This exercise asks for a copy of each line in the records below with the word "band" in it.

» Raw data

-------

Calculated properties

Crystal; Space group; Case; experiment; Theory; Remark; Result
NiPt; R-3m; -; Ni0.5Pt0.5 (alloy, Fm-3m): saturation moment per atom = 0.22 μB (average moment per atom); DFT-LDA; -; net magnetic moment μ 0.47 Bohr magnetons per atom
KFeSe2; C2/c; +2% biaxial strain in the (001) plane; -; r²SCAN; -; "lattice parameter a 7.511 Å; b 12.01 Å; c lattice constant 5.643 Å; density ρ 3.611 g/cm³; average nearest-neighbor distance 2.622 Å; d_min(Se–first shell) 2.359 Å"
CuPt; P4/mmm; -; -; r²SCAN; doubtful; density of states within about 0.2 eV of the Fermi energy 0.824 states/eV per atom
Na2FeInF7; Imma; -; -; PBE+U; -; net magnetic moment μ 0.00 Bohr magnetons per atom
Al8As5Sb3; Cm; on the lattice of Ga8As5Sb3; -; HSEsol; -; calculated lowest direct band-gap energy E_dir 1.290 eV
InAl7N8; P3m1; on the lattice of GaAl7N8; -; GGA-PBEsol; -; "average nearest-neighbor distance 1.878 Å; ⟨d⟩ from the In site to its 4 NNs 2.062 Å"
TiC; P63/mmc; -; TiC (Fm-3m): volume = 10.13 Å³/atom (diffraction); rVV10; -; volume 12.3 Å3/atom
NbP; P-6m2; -; -; WC; -; "density of states within about 0.2 eV of the Fermi energy 0.255 states/eV per atom; mean Fermi velocity ⟨vF⟩ 3.189 10⁵ m/s"
CoNi2Mn; P2/m; -; -; SevenNet-l3i5 (machine-learned potential); -; ΔEf 0.02 eV per atom
SnMoSe4; P2/m; -; -; DFT-LDA; -; volume 22.2 Å3/atom
MgZr2N3Br; P4/mmm; on the lattice of MgZr2N3I; -; r²SCAN; -; "density of states within about 0.2 eV of the Fermi energy 0.221 states/eV per atom; isotropic shear modulus μ (Hill approximation) 53.11 GPa; isotropic Young's modulus in the Voigt–Reuss–Hill (VRH) scheme 129.4 GPa; single-crystal elastic constant C11 304.8 GPa; single-crystal elastic constant C12 83.19 GPa; single-crystal elastic constant C13 20.83 GPa"
ScGaN2; P4/mmm; -; -; GGA-PBE; -; volume 10.8 Å3/atom
SbBN2; P3m1; -; -; SevenNet-l3i5 (machine-learned potential); -; ΔEf 0.33 eV per atom
rhombohedral LaGaO3; R-3c; -; -; MACE-MPA-0 (machine-learned potential); -; lowest zone-centre optic mode frequency (negative when imaginary) 24.38 cm⁻¹
CoSbO3; P4mm; -; -; rev-vdW-DF2; -; volume 12.6 Å3/atom
Ga4Sb3Bi; P-4m2; -; -; SevenNet-0+D3(BJ) (machine-learned potential); -; "isotropic shear modulus μ (Hill approximation) 15.10 GPa; isotropic Young's modulus in the Voigt–Reuss–Hill (VRH) scheme 40.90 GPa; single-crystal elastic constant C11 68.32 GPa; single-crystal elastic constant C12 32.57 GPa; single-crystal elastic constant C13 38.98 GPa; single-crystal elastic constant C33 62.60 GPa"
KScN2I2; P4/mbm; -; -; optB88-vdW; -; density of states within about 0.4 eV of the Fermi energy 0.384 states/eV per atom
AlMn; P4/mmm; -; -; GGA-PBEsol; not the ground state; volume 12.4 Å3/atom
K3ClI2; P-3m1; -1.2% biaxial strain in the (11-20) plane; -; GGA-PBEsol; -; "energy difference ΔE with respect to the unstrained lattice 0.858 meV per atom; average in-plane stress (tensile positive) -0.304 GPa"
Cs2PtI6; Fm-3m; +0.8% biaxial strain in the (111) plane; unstrained Cs2PtI6 (Fm-3m): a = 11.37 Å (powder); r²SCAN; -; "lattice parameter a 11.61 Å; density ρ 5.186 g/cm³; average nearest-neighbor distance 3.010 Å; d_min(Cs–first shell) 4.089 Å; largest Cs–ligand distance in the first coordination shell 4.127 Å; strain perpendicular to the (111) plane -0.429 %"
AgCu2Sb; F-43m; at 4 GPa; -; r²SCAN; -; "lattice parameter a 6.350 Å; density ρ 9.255 g/cm³; average nearest-neighbor distance 2.750 Å; d_min(Ag–first shell) 2.750 Å; largest Ag–ligand distance in the first coordination shell 2.750 Å; (V − V0)/V0 -3.611 %"
MgZnSi2N4; Pc; -; -; HSE06@PBE; -; calculated lowest direct band-gap energy E_dir 5.283 eV
HfTiN2; P4/mmm; -; -; GGA-PBE; -; Debye characteristic temperature from elastic data 626.9 K
Ba2AlTaO6; P4/mmm; -; -; PBE0; -; calculated lowest direct band-gap energy E_dir 3.354 eV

Simulation summary

ZnInGaSeS3 in P1; r2SCAN meta-GGA; energy above the convex hull: 12 meV per atom; atomization energy per atom: 3.42 eV atom⁻¹; crystallographic density Dx: 4.27 g/cm3
Ba2BiIrO6 in Fm-3m; r2SCAN meta-GGA (remark: has imaginary modes; without LO-TO splitting); highest-frequency Γ mode without LO–TO splitting: 720 cm-1
Sr3YRhO6 in R-3c, at 600 K; r2SCAN meta-GGA; upper cut-off frequency enclosing 50% of the integrated spectral thermal conductivity κ(ω): 76 cm-1; upper cut-off frequency enclosing 90% of the integrated spectral thermal conductivity κ(ω): 208 cm-1
spinel Mg2GeO4, conduction electrons; r2SCAN + spin-orbit coupling; Seebeck coefficient α for a doping density of 1e+18/cm³ at 300 K: -359 μV K⁻¹; Seebeck coefficient α for a doping density of 1e+19/cm³ at 300 K: -174 μV K⁻¹; Seebeck coefficient α for a doping density of 1e+20/cm³ at 300 K: -50 μV K⁻¹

-------

» Response box
Al8As5Sb3; Cm; on the lattice of Ga8As5Sb3; -; HSEsol; -; calculated lowest direct band-gap energy E_dir 1.290 eV
MgZnSi2N4; Pc; -; -; HSE06@PBE; -; calculated lowest direct band-gap energy E_dir 5.283 eV
Ba2AlTaO6; P4/mmm; -; -; PBE0; -; calculated lowest direct band-gap energy E_dir 3.354 eV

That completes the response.